### [ABOUT THIS TASK]
Return the run of lines below that opens with the line containing "0.395 states/eV per atom." and closes with the line containing "Answer: theoretical Eg^dir 4.764 eV", keeping each one exact.

MATERIAL PROVIDED: Begin

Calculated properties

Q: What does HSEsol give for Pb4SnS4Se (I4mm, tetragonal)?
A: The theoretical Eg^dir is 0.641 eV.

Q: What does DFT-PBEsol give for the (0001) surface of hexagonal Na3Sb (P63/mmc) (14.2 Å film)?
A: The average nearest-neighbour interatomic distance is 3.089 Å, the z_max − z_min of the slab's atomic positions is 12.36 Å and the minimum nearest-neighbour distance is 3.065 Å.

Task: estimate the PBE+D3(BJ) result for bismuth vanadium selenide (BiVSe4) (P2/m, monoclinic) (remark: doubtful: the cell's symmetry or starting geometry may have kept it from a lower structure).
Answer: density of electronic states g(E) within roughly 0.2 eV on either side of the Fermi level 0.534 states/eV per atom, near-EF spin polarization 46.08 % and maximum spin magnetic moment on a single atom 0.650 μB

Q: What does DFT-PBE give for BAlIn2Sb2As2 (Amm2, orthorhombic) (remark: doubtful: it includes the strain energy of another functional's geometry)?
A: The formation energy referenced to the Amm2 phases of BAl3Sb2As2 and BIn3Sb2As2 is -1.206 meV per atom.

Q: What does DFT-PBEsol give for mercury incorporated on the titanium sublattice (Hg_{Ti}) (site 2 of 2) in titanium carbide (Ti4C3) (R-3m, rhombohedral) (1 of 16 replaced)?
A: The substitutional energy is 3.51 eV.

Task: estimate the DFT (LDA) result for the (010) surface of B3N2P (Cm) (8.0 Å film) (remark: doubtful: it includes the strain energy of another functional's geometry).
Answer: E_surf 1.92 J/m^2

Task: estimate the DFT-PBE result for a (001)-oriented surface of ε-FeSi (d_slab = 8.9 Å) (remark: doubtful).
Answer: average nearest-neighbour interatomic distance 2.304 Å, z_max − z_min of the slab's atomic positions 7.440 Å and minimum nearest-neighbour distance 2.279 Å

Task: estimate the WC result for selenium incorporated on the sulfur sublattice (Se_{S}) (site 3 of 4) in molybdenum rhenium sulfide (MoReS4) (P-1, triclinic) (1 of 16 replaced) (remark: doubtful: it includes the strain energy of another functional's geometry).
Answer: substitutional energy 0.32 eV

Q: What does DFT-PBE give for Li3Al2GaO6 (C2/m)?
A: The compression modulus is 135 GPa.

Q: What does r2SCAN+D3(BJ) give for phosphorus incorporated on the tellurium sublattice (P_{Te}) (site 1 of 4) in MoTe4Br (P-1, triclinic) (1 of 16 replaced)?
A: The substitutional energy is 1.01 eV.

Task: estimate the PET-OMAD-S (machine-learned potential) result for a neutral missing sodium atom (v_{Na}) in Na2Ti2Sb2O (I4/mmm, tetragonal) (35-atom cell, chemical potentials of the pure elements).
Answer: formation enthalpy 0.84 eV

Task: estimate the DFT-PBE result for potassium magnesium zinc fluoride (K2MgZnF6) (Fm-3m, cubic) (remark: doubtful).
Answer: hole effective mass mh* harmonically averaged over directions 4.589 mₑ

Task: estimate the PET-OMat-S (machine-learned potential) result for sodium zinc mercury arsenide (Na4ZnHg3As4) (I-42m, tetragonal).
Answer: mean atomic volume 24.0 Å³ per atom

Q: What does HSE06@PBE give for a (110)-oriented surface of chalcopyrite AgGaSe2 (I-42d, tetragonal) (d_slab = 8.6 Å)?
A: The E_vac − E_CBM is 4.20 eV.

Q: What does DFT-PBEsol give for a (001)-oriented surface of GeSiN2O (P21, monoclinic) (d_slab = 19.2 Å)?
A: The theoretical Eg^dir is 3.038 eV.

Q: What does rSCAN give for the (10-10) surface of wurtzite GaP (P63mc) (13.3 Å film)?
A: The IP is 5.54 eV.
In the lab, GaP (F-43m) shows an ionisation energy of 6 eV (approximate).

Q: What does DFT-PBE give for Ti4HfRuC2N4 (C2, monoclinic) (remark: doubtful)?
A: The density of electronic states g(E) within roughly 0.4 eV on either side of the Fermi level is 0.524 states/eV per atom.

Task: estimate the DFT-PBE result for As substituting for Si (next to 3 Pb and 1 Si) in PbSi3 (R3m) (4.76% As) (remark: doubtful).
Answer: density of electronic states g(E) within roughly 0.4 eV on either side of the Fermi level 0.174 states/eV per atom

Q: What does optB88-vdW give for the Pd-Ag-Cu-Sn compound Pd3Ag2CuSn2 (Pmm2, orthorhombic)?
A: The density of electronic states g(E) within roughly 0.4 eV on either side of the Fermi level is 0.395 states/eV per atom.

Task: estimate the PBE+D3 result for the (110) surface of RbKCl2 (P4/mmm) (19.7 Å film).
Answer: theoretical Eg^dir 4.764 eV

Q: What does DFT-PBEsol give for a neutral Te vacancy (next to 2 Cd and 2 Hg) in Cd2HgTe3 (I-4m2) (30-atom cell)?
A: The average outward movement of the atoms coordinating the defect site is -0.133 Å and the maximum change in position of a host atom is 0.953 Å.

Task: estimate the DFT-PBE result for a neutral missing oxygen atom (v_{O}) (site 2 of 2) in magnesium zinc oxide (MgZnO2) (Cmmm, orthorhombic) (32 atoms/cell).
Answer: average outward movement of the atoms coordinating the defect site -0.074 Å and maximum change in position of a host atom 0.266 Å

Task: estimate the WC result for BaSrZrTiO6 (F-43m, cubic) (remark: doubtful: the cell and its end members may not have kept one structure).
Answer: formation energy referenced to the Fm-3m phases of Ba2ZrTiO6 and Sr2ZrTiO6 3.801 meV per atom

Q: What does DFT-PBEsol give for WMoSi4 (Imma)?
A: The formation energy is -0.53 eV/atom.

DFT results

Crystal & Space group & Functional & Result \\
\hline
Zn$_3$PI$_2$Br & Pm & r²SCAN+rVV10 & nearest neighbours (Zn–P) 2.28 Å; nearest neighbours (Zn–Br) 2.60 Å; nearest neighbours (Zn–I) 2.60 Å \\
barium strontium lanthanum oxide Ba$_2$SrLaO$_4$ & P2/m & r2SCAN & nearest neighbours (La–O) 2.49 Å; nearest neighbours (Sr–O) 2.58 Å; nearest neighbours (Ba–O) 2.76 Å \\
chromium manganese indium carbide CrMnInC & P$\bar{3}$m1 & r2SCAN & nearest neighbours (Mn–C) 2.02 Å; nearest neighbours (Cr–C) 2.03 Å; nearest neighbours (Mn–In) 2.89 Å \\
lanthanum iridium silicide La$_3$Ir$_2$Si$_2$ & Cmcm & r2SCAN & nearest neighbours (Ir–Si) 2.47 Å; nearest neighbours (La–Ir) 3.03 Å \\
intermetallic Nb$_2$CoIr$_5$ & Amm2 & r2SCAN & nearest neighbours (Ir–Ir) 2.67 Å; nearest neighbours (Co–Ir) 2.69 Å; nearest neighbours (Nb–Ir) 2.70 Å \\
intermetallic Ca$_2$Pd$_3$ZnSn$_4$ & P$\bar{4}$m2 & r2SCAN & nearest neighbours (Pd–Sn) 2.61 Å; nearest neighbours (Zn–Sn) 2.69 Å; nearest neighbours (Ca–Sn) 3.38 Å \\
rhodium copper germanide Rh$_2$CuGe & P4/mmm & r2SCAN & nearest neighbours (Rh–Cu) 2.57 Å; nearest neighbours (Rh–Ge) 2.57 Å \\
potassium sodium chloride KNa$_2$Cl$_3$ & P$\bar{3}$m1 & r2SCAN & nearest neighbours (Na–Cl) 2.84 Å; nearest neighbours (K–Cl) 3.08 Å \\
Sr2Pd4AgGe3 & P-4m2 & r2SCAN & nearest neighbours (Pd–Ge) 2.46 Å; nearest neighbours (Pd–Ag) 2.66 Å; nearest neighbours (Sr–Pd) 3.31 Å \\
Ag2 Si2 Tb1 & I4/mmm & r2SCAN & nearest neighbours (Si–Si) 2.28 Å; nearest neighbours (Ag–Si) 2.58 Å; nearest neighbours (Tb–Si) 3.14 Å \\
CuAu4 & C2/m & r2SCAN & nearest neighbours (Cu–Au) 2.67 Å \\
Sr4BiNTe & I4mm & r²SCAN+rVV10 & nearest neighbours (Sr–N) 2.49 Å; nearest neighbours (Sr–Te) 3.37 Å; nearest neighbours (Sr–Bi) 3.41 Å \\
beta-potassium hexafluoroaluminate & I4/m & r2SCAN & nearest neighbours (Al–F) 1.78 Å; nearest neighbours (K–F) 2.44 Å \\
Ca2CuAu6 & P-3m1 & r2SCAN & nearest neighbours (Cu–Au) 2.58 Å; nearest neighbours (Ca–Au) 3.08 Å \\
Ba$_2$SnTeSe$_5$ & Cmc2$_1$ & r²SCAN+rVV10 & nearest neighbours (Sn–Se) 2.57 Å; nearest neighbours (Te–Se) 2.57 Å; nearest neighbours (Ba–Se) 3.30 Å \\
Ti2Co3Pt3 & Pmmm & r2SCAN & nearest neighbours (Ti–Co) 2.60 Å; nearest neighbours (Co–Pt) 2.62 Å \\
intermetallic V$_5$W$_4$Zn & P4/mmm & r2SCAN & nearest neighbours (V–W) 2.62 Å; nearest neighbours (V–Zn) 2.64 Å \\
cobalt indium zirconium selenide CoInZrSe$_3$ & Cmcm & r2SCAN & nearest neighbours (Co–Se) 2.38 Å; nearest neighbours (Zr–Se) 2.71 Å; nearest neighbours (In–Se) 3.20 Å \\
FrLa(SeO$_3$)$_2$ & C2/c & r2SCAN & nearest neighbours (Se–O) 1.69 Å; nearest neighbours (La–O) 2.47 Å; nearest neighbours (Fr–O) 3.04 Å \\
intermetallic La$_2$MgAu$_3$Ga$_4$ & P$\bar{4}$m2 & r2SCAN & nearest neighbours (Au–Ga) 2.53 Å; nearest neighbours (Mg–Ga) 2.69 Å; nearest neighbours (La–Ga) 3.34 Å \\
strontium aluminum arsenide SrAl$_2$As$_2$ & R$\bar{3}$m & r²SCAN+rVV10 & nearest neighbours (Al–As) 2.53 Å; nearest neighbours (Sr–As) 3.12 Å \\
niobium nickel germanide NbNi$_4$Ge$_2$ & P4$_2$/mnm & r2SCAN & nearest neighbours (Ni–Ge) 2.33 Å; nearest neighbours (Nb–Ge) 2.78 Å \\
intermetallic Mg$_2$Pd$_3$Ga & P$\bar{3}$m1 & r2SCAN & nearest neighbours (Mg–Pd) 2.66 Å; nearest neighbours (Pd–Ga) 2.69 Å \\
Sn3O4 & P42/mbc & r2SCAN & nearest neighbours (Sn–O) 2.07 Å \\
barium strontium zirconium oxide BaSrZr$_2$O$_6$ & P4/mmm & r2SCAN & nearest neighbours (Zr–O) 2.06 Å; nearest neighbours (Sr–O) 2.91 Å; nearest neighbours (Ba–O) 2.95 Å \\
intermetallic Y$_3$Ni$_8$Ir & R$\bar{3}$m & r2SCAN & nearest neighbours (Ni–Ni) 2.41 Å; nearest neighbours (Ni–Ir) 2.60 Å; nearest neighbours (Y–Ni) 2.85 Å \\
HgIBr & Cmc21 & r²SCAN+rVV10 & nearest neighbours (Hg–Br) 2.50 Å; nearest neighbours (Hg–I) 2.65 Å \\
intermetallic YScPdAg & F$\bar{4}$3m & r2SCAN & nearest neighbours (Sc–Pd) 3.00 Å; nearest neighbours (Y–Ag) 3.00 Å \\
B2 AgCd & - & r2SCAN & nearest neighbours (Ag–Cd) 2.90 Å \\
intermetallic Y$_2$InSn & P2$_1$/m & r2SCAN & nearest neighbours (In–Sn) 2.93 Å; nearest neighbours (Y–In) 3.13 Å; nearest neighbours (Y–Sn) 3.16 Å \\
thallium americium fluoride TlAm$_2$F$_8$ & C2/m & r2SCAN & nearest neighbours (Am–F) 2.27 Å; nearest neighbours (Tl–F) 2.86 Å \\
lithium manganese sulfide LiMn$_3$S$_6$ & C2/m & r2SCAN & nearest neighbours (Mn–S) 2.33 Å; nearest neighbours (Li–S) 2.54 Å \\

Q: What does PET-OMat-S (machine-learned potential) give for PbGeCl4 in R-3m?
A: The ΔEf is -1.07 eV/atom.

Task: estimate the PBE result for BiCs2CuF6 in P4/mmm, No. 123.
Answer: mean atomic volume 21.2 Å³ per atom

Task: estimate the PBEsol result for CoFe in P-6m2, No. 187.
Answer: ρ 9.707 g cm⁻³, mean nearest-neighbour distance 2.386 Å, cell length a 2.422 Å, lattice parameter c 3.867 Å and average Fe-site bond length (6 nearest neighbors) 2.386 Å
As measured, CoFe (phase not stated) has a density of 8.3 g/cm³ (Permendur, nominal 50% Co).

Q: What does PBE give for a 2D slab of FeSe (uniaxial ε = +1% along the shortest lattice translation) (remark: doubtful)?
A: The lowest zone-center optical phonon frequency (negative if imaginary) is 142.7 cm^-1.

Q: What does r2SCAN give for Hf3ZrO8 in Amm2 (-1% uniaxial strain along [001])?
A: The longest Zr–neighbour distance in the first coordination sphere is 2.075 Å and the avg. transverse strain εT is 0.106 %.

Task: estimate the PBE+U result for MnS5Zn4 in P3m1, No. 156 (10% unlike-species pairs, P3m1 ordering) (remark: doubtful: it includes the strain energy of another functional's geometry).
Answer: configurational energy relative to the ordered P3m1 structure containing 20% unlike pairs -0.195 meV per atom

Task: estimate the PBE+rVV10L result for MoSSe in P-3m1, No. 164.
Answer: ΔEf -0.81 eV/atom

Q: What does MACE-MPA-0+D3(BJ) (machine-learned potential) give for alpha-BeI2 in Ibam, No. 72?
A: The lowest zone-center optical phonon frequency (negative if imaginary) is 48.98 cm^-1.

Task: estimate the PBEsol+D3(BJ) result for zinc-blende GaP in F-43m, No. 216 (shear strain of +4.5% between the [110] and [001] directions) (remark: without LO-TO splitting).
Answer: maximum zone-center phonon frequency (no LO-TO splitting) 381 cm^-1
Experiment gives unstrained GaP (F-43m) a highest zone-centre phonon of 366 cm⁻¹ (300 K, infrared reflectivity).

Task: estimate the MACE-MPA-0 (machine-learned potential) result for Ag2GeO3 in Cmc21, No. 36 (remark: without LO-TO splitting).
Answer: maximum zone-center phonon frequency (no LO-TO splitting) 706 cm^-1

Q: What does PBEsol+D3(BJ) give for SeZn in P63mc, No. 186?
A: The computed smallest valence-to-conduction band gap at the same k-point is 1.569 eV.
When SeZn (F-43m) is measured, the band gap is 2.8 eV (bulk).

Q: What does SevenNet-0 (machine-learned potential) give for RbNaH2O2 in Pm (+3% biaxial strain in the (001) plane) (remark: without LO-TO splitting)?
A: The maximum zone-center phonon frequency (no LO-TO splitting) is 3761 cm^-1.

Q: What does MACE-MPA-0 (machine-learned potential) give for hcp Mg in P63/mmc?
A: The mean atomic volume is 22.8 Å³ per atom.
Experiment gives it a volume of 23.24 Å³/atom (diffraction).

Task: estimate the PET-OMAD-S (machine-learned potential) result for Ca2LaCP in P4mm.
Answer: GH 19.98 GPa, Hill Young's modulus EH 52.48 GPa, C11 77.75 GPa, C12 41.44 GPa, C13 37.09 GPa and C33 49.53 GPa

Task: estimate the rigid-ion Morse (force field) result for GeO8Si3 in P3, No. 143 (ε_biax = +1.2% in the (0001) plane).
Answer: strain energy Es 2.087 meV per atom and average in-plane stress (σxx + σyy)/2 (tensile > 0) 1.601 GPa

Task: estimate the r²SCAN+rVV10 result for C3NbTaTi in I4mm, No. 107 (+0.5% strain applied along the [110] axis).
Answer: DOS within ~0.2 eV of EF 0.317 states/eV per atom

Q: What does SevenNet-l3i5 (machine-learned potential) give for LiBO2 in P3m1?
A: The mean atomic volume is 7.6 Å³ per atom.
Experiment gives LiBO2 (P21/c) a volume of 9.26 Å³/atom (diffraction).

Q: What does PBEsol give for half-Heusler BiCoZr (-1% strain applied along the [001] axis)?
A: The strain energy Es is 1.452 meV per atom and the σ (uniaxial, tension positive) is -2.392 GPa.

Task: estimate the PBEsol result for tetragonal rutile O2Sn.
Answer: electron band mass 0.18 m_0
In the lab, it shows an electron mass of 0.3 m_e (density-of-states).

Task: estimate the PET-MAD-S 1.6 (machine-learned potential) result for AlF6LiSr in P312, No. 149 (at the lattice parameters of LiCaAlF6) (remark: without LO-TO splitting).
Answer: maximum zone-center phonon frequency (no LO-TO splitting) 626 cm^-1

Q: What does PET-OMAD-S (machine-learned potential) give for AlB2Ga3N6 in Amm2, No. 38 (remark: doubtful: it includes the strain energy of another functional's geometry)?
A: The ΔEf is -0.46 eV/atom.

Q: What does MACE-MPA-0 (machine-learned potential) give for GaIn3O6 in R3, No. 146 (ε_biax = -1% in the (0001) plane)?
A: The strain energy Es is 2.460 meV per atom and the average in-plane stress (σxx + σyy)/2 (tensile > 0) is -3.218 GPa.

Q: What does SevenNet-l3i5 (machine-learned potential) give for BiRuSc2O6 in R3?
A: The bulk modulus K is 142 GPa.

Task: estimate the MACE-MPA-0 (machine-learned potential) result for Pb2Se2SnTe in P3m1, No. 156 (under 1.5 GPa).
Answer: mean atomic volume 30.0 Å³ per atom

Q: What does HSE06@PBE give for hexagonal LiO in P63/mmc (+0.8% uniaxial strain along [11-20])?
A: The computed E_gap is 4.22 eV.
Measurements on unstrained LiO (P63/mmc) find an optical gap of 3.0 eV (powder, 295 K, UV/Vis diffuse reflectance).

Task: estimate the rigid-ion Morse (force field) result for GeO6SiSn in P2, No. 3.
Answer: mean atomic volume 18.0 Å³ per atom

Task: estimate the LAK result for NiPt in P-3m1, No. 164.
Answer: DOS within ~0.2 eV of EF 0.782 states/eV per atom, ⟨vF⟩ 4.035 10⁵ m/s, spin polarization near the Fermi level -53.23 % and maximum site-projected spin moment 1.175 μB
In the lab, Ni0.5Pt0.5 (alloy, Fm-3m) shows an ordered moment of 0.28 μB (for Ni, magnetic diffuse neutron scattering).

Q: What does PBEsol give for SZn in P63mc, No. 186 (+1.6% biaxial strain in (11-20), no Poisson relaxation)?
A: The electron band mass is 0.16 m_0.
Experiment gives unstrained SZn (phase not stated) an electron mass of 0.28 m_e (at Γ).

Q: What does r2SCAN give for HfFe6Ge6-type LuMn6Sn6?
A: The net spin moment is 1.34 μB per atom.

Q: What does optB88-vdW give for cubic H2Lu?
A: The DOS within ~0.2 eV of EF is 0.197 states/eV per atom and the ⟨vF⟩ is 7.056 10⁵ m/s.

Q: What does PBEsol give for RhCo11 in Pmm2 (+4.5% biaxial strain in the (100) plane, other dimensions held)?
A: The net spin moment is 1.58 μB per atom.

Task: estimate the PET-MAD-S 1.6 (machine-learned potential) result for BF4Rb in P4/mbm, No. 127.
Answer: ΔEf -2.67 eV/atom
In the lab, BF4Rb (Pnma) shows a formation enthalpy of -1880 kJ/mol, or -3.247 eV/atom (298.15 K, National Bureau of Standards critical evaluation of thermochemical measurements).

MATERIAL PROVIDED: End

### [ANSWER SPACE]
A: The density of electronic states g(E) within roughly 0.4 eV on either side of the Fermi level is 0.395 states/eV per atom.

Task: estimate the PBE+D3 result for the (110) surface of RbKCl2 (P4/mmm) (19.7 Å film).
Answer: theoretical Eg^dir 4.764 eV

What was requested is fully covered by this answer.